Optimizing Trigonometric Function on Interval

[Hockeystar]

Homework Statement

Find the max/min of the function for [0,pi/2]

f(x)= kcos²xsin(x)

Homework Equations

Product Rule and chain rule

The Attempt at a Solution

f^'(x)= k(2cosx(-sinx)(sinx)+cos²xcosx)

f^'(x)= kcosx(-2sin²x+cos²x)

Set eqaution to 0

(2sin²x+cos(x)²) = 0

2(1-cos²x)+cos(x)² = 0

cos²x = 2
?
Now I'm stuck. There should be a max or min.

 

[ystael]

f^'(x)= kcosx(-2sin²x+cos²x)

Set eqaution to 0

(2sin²x+cos(x)²) = 0

You appear to have made two errors here. You neglected to account for the other factor, that perhaps $$\cos x = 0$$. You also seem to have dropped a minus sign; if the second factor is zero, you should have $$-2 \sin^2 x + \cos^2 x = 0$$.

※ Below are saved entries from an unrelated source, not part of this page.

F24 -0.00169 -0.00148 -0.00123
F25 -0.00075 0.00204 -0.00094
F26 -0.00015 -0.00041 -0.00198
F27 -0.00521 -0.01300 0.00183
F28 0.00447 -0.00529 0.00571
F29 0.00039 0.00158 0.00128
F30 -0.00031 -0.00020 -0.00088
F31 0.00585 -0.01191 0.00221
F32 -0.00034 0.00183 0.00075
F33 0.00048 -0.00015 0.00226
F34 0.00000 0.00042 0.00062
F35 -0.00082 0.00265 0.00167
F36 0.00066 -0.00020 -0.00444
Na1 -0.00038 -0.00074 0.00037
Na2 0.00025 0.00005 0.00055
Na3 -0.00070 -0.00186 0.00026
Na4 0.00261 0.00413 0.00064
Na5 0.00638 -0.00419 -0.00729
Na6 0.00364 -0.00385 0.00263
Na7 0.00004 -0.00025 -0.00188
Si1 0.00206 -0.00463 -0.00212
Si2 -0.00006 -0.00132 -0.00192
Si3 0.00305 -0.00560 0.00053
Si4 0.00004 0.00511 0.00386
Si5 -0.00678 0.00659 -0.01386
Si6 0.00344 -0.00598 -0.02736
K1 -0.00075 0.00023 -0.00159
K2 -0.00158 -0.00162 -0.00108
K3 -0.00269 -0.00368 0.00199

Li1 moved by -0.00005 -0.00699 0.01327
Li1 -0.01777 0.03835 -0.04060
Li2 -0.00030 -0.00664 0.00424
Li3 -0.00179 0.00203 0.00099
Li4 0.00077 -0.00022 0.00277
Li5 0.00739 0.00023 0.00664
Li6 -0.00151 -0.00081 0.00138
Li7 0.00002 -0.00124 0.00241
Li8 0.00100 -0.00041 -0.00099
O1 -0.00565 -0.00379 -0.00292
O2 -0.00112 -0.00258 0.00270
O3 0.00024 0.00034 0.00074
F1 0.00229 0.00083 0.00202
F2 0.00228 0.00349 -0.00379
F3 -0.00114 0.00088 0.00022
F4 0.00290 -0.00664 -0.00317
F5 -0.00133 -0.00090 0.00241
F6 -0.00105 -0.00021 -0.00147
F7 -0.00082 -0.00052 0.00202
F8 0.00177 -0.00119 0.00103
F9 -0.00019 -0.00013 0.00013
F10 0.00158 -0.00126 -0.00602
F11 0.00103 0.00060 -0.00037
F12 -0.00094 0.00112 -0.00018
F13 -0.00361 -0.00235 0.00294
F14 -0.00112 -0.00201 0.00007
F15 -0.00021 -0.00089 -0.00046
F16 -0.00112 0.00094 0.00079
F17 -0.00048 0.00103 0.00140
F18 0.00189 0.00067 0.00011
F19 0.00002 0.00221 -0.00390
F20 0.01664 -0.02614 0.01937
F21 0.00040 0.00092 -0.00108
F22 0.00086 0.00236 -0.00127
F23 -0.00044 0.00087 -0.00145
F24 -0.00124 0.00024 -0.00092
F25 -0.00043 0.00038 -0.00042
F26 -0.00070 0.00093 -0.00438
F27 0.00102 -0.00314 0.00842
F28 0.00327 -0.00959 -0.00207
F29 0.00060 -0.00036 0.00055
F30 -0.00004 0.00042 -0.00205
F31 0.00089 -0.00356 0.00727
F32 -0.00037 -0.00028 -0.00088
F33 -0.00044 -0.00255 0.00088
F34 0.00028 0.00061 -0.00080
F35 -0.00051 0.00086 0.00178
F36 -0.00173 0.00428 -0.00458
Na1 -0.00016 -0.00243 0.00214
Na2 0.00067 -0.00101 0.00168
Na3 -0.00068 -0.00035 0.00185
Na4 -0.00132 0.00084 -0.00319
Na5 -0.00115 0.00423 -0.00499
Na6 0.00274 -0.00337 -0.00106
Na7 -0.00020 0.00177 0.00116
Si1 0.00169 0.00003 -0.00251
Si2 -0.00025 -0.00216 0.00062
Si3 0.00102 -0.00012 0.00076
Si4 0.00564 -0.00450 0.02570
Si5 0.00503 0.00793 -0.00695
Si6 -0.01010 0.01542 -0.00222
K1 -0.00030 0.00118 0.00068
K2 -0.00127 0.00012 -0.00219
K3 -0.00234 -0.00476 -0.00107

Li1 moved by 0.00005 0.00699 -0.01327
Li1 0.02006 -0.03740 0.04137
Li2 -0.00058 0.00772 -0.00442
Li3 0.00025 0.00007 -0.00151
Li4 0.00066 0.00171 -0.00068
Li5 -0.00585 0.00035 -0.00621
Li6 -0.00045 0.00120 -0.00149
Li7 -0.00025 0.00163 -0.00257
Li8 0.00095 0.00112 0.00053
O1 0.00441 0.00271 0.00233
O2 -0.00334 0.00167 0.00019
O3 0.00076 -0.00181 0.00151
F1 0.00202 -0.00073 0.00045
F2 -0.00131 -0.00219 0.00414
F3 -0.00100 0.00090 -0.00043
F4 -0.00323 0.00282 0.00274
F5 0.00038 0.00114 -0.00104
F6 -0.00039 -0.00093 0.00083
F7 0.00140 0.00217 0.00065
F8 0.00112 0.00288 0.00588
F9 -0.00042 -0.00005 -0.00285
F10 0.00040 0.00188 0.00257
F11 0.00102 -0.00083 0.00023
F12 -0.00126 -0.00167 0.00175
F13 0.00442 0.00237 -0.00067
F14 0.00040 0.00015 0.00038
F15 0.00077 0.00080 -0.00040
F16 -0.00118 0.00002 0.00135
F17 0.00041 -0.00236 0.00103
F18 0.00036 0.00405 -0.00182
F19 0.00155 -0.00169 0.00472
F20 -0.01884 0.02680 -0.01957
F21 0.00018 -0.00079 0.00182
F22 -0.00203 -0.00261 0.00143
F23 -0.00031 -0.00236 0.00036
F24 0.00064 0.00054 0.00092
F25 -0.00050 0.00022 -0.00143
F26 0.00089 -0.00078 0.00279
F27 -0.00120 0.00267 -0.00541
F28 -0.00028 0.00646 0.00083
F29 0.00034 0.00082 -0.00007
F30 -0.00053 -0.00035 0.00127
F31 -0.00259 0.00347 -0.01169
F32 -0.00021 0.00090 0.00079
F33 0.00049 0.00010 -0.00061
F34 0.00011 0.00044 0.00110
F35 0.00026 -0.00156 -0.00069
F36 0.00178 -0.00145 0.00459
Na1 -0.00005 0.00078 -0.00332
Na2 -0.00059 0.00024 -0.00160
Na3 -0.00054 -0.00040 -0.00037
Na4 0.00129 -0.00298 0.00348
Na5 0.00084 -0.00352 0.00430
Na6 -0.00148 0.00170 0.00098
Na7 -0.00008 -0.00149 -0.00145
Si1 0.00098 0.00502 0.00037
Si2 -0.00044 0.00141 -0.00580
Si3 0.00124 -0.00294 0.00336
Si4 -0.00354 0.00179 -0.02576
Si5 -0.00714 -0.00700 0.00058
Si6 0.00847 -0.01723 0.00118
K1 -0.00079 -0.00014 -0.00133
K2 -0.00064 0.00148 0.00008
K3 0.00231 0.00301 0.00020

Li2 moved by 0.01500 -0.00001 0.00002
Li1 -0.00387 0.00135 0.00087
Li2 -0.06636 -0.02578 0.00368
Li3 0.00036 0.00087 -0.00033
Li4 -0.00232 0.01218 -0.00546
Li5 0.00458 0.01139 0.00232
Li6 0.00689 -0.00187 -0.00290
Li7 0.00277 -0.00007 0.00444
Li8 -0.00112 -0.00093 -0.00137
O1 -0.00002 -0.00037 -0.00051
O2 -0.00234 0.00001 0.00140
O3 0.00110 -0.00057 0.00140
F1 0.00239 0.00097 0.00243
F2 0.00120 0.00121 -0.00031
F3 -0.00172 0.00042 -0.00011
F4 0.00074 0.00164 0.00009
F5 -0.00217 0.00016 0.00081
F6 -0.00231 -0.00099 -0.00126
F7 -0.00018 0.00117 0.00113
F8 0.00212 0.00121 0.00362
F9 -0.00064 -0.00051 -0.00153
F10 0.00162 0.00023 -0.00186
F11 0.00133 -0.00003 -0.00006
F12 -0.00146 -0.00032 0.00088
F13 0.00143 -0.00039 0.00165
F14 -0.00073 -0.00091 0.00010
F15 -0.00016 -0.00057 -0.00029
F16 -0.00121 0.00007 0.00034
F17 0.00044 -0.00058 0.00146
F18 0.00151 0.00310 -0.00082
F19 0.01345 0.00431 0.00545
F20 0.01376 0.00459 -0.00469
F21 -0.00431 0.00048 0.00008
F22 0.02055 0.00246 -0.00179
F23 0.01237 -0.00534 0.00010
F24 -0.00463 0.00009 -0.00041
F25 -0.00007 -0.00043 -0.00093
F26 0.00211 -0.00063 0.00162
F27 -0.00037 0.00096 -0.00096
F28 0.00340 -0.00294 -0.00109
F29 0.00095 0.00040 0.00035
F30 -0.00153 0.00108 0.00144
F31 -0.00018 0.00046 -0.00237
F32 -0.00038 -0.00122 0.00002
F33 -0.00027 -0.00115 -0.00044
F34 -0.00012 0.00057 0.00020
F35 0.00220 -0.00082 -0.00019
F36 0.00050 0.00147 0.00042
Na1 -0.00234 -0.00163 -0.00190
Na2 0.00083 -0.00018 -0.00072
Na3 0.00090 -0.00202 0.00153
Na4 0.00200 -0.00222 0.00062
Na5 0.00011 0.00045 -0.00340
Na6 0.00047 -0.00084 0.00003
Na7 -0.00049 0.00017 -0.00021
Si1 -0.00152 0.00194 -0.00145
Si2 0.00145 -0.00069 -0.00300
Si3 0.00207 0.00062 0.00248
Si4 -0.00228 -0.00113 -0.00207
Si5 0.00134 -0.00012 -0.00089
Si6 -0.00463 -0.00404 0.00013
K1 -0.00020 0.00087 -0.00015
K2 0.00280 0.00297 0.00267
K3 0.00025 -0.00064 -0.00034

Li2 moved by -0.01500 0.00001 -0.00002
Li1 0.00358 0.00111 0.00044
Li2 0.06261 0.02661 -0.00330
Li3 -0.00192 0.00123 -0.00020
Li4 0.00362 -0.01065 0.00751
Li5 -0.00284 -0.01094 -0.00188
Li6 -0.00883 0.00225 0.00275
Li7 -0.00295 0.00044 -0.00465
Li8 0.00307 0.00158 0.00089
O1 -0.00114 -0.00063 -0.00009
O2 -0.00213 -0.00092 0.00153
O3 -0.00008 -0.00091 0.00085
F1 0.00190 -0.00088 0.00002
F2 -0.00026 0.00010 0.00067
F3 -0.00042 0.00135 -0.00009
F4 -0.00100 -0.00553 -0.00054
F5 0.00119 0.00008 0.00053
F6 0.00085 -0.00016 0.00061
F7 0.00075 0.00052 0.00150
F8 0.00077 0.00047 0.00329
F9 0.00003 0.00034 -0.00119
F10 0.00036 0.00040 -0.00159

You may have an easier time with this second factor if you rewrite it so that only one trig function of $$x$$ appears.

 

[Hockeystar]

Man I hate when I forget a negative sign. I also scrwed up the interval is supposed to be (0,pi/2) instead of [0,pi/2]. Thank you for pointing that out.